━━ Passage to read ━━

Do you understand the EU, Luis?

Is it still the EU you knew and loved?

There are three stories about the euro crisis: the Republican story, the German story, and the truth. -- Paul Krugman

by Migeru (migeru at eurotrib dot com) on Sat Mar 17th, 2012 at 02:35:29 PM EST
[ Parent ]
Juncker is very candid these days:

http://www.ekathimerini.com/4dcgi/_w_articles_wsite1_14647_18/03/2012_433448

We have heard that at first you pushed for a longer-term program, five or six years of adjustment and lower interest rates, but that the Germans opposed this. Is this the case?

Exactly.

Just to insist on this point: Are the Germans taking a punishing attitude toward Greece?

I don't know if the Germans were taking a punishing attitude toward Greece, I don't like that expression, but whenever I tried to be more accommodating, whenever I tried to be, let's say, less severe, I had to face strong reactions from several countries.

He's stepping down from his post soon.

by Upstate NY on Sun Mar 18th, 2012 at 02:01:39 PM EST
[ Parent ]
Luis de Sousa:
. The vast majority of Greeks want to remain in the Eurozone, let alone the EU.

If there are opinion pols on the eurozone in Greece, I would very much like to see them.

On the leaving the EU part, I don't see it. Sure, there is no legal basis to leave the EMU, but then again there is no legal basis for ECB to bleed the perifiery dry. In the short term, executive power rules.

Say that Greece or Portugal defaults, issue their own currency and does not leave the EU. Then the Commission could take Greece or Portugal to court, the country could be fined, loose EU-funds and eventually voting priviligies. Then again taking a country to court is a political decision, and if you are right that the rest of the eurozone promptly collapses when the first leaves, maybe the rest of the EU is not all that interested in trying to push the first country that left to re-join the collapsed EMU.

Sweden's finest (and perhaps only) collaborative, leftist e-newspaper Synapze.se

by A swedish kind of death on Sat Mar 17th, 2012 at 03:38:20 PM EST
[ Parent ]
Jake, your language is bordering the impolite, which is leaving me wondering what exactly you don't like about this post.

That you are scaremongering in the service of an austerity policy that is going to kill on the order of 60 thousand Greeks over the next decade or so.

━━━

Exercise. According to the comment thread about Greece and the euro, how long was the adjustment program that Juncker is asked about having pushed for at first?

━━ Source information ━━

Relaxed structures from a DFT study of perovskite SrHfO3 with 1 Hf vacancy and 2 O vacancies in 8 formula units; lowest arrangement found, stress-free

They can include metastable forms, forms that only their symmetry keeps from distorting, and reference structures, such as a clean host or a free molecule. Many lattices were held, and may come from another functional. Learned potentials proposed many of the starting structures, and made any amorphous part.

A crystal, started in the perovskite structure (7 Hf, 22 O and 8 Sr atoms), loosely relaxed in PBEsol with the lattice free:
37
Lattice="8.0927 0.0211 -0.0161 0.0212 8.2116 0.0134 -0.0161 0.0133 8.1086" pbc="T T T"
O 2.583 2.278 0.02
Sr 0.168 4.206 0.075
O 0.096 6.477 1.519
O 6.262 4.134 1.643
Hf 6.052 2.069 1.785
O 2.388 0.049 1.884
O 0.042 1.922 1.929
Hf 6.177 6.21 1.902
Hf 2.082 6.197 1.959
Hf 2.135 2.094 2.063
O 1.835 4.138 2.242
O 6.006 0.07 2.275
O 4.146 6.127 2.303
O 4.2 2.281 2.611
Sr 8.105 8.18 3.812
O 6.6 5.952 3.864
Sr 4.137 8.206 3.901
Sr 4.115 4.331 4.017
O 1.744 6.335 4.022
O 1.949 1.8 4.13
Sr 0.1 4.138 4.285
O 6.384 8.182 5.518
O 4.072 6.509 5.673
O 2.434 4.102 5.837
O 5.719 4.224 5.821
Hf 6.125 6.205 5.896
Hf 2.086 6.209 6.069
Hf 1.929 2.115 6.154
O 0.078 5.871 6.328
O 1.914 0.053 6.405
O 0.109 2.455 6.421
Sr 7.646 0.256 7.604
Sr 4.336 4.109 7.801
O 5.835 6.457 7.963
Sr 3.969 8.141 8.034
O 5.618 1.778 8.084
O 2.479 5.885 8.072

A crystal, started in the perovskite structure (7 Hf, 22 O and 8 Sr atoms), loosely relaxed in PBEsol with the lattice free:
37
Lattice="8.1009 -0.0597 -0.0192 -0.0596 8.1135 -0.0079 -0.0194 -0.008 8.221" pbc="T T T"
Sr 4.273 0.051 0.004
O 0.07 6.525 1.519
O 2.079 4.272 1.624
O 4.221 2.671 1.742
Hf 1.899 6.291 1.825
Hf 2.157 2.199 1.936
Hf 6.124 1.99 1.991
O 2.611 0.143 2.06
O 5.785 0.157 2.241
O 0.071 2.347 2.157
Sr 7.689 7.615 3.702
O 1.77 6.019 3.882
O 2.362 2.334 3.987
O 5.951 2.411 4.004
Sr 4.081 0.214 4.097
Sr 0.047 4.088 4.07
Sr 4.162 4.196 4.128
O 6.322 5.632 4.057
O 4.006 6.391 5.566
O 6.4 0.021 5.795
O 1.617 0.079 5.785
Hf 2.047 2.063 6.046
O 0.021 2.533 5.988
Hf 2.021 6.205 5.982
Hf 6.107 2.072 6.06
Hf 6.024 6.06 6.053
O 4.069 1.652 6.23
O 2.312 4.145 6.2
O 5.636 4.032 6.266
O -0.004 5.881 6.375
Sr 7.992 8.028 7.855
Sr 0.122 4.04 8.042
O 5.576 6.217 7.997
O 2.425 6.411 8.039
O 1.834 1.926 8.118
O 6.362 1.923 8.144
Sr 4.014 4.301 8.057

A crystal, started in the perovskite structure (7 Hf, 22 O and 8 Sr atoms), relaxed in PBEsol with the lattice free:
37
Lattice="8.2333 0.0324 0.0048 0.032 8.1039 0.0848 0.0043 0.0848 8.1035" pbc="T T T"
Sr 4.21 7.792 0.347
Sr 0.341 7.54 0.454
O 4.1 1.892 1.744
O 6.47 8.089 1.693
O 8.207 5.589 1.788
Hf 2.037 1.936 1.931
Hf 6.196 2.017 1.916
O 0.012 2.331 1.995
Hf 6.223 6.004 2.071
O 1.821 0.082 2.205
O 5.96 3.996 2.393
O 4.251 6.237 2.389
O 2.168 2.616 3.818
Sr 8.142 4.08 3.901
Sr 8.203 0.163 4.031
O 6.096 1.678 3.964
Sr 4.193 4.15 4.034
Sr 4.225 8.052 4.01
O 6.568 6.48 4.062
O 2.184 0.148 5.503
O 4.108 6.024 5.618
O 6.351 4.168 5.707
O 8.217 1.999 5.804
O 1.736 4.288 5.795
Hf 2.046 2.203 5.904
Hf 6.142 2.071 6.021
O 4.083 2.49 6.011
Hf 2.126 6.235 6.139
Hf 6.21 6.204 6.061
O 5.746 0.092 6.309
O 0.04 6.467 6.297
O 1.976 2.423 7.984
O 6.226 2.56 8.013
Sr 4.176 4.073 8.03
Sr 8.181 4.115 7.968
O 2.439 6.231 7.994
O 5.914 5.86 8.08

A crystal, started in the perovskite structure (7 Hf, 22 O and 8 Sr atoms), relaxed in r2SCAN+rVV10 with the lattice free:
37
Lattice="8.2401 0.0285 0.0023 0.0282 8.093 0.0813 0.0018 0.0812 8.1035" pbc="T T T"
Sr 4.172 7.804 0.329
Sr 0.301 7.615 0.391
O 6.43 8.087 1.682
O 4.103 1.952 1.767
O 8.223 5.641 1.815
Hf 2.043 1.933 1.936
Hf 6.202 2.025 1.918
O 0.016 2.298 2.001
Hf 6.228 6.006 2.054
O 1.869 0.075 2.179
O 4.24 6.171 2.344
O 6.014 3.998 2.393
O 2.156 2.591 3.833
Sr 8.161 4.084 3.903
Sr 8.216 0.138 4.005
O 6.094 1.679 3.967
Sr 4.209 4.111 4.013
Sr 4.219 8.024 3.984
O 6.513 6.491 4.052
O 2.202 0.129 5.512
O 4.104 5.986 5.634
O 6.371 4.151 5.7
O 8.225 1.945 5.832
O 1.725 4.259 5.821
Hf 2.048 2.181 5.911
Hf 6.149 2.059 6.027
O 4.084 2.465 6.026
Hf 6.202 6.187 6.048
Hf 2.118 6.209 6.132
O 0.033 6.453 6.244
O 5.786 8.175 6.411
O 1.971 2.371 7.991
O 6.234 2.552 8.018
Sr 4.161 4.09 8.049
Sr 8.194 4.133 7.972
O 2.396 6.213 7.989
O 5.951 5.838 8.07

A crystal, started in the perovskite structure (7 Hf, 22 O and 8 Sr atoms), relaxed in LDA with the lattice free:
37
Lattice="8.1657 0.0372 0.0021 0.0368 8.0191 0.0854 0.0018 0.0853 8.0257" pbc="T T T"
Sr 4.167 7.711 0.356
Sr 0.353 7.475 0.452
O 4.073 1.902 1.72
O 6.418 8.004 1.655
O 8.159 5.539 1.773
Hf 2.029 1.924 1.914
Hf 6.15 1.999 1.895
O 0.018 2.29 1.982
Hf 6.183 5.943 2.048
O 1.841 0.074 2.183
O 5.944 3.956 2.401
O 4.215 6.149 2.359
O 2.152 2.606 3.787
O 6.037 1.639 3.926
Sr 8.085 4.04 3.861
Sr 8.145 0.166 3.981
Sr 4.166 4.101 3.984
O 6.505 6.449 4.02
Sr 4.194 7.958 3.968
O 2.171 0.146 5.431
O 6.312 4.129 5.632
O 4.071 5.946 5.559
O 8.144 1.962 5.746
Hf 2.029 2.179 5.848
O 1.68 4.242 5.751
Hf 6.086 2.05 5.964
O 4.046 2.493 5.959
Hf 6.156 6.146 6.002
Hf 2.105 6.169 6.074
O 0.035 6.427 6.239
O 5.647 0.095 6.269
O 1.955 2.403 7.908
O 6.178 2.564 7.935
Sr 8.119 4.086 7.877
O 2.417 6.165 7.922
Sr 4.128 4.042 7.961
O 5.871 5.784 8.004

━━━

Solution for this exercise. Five or six years.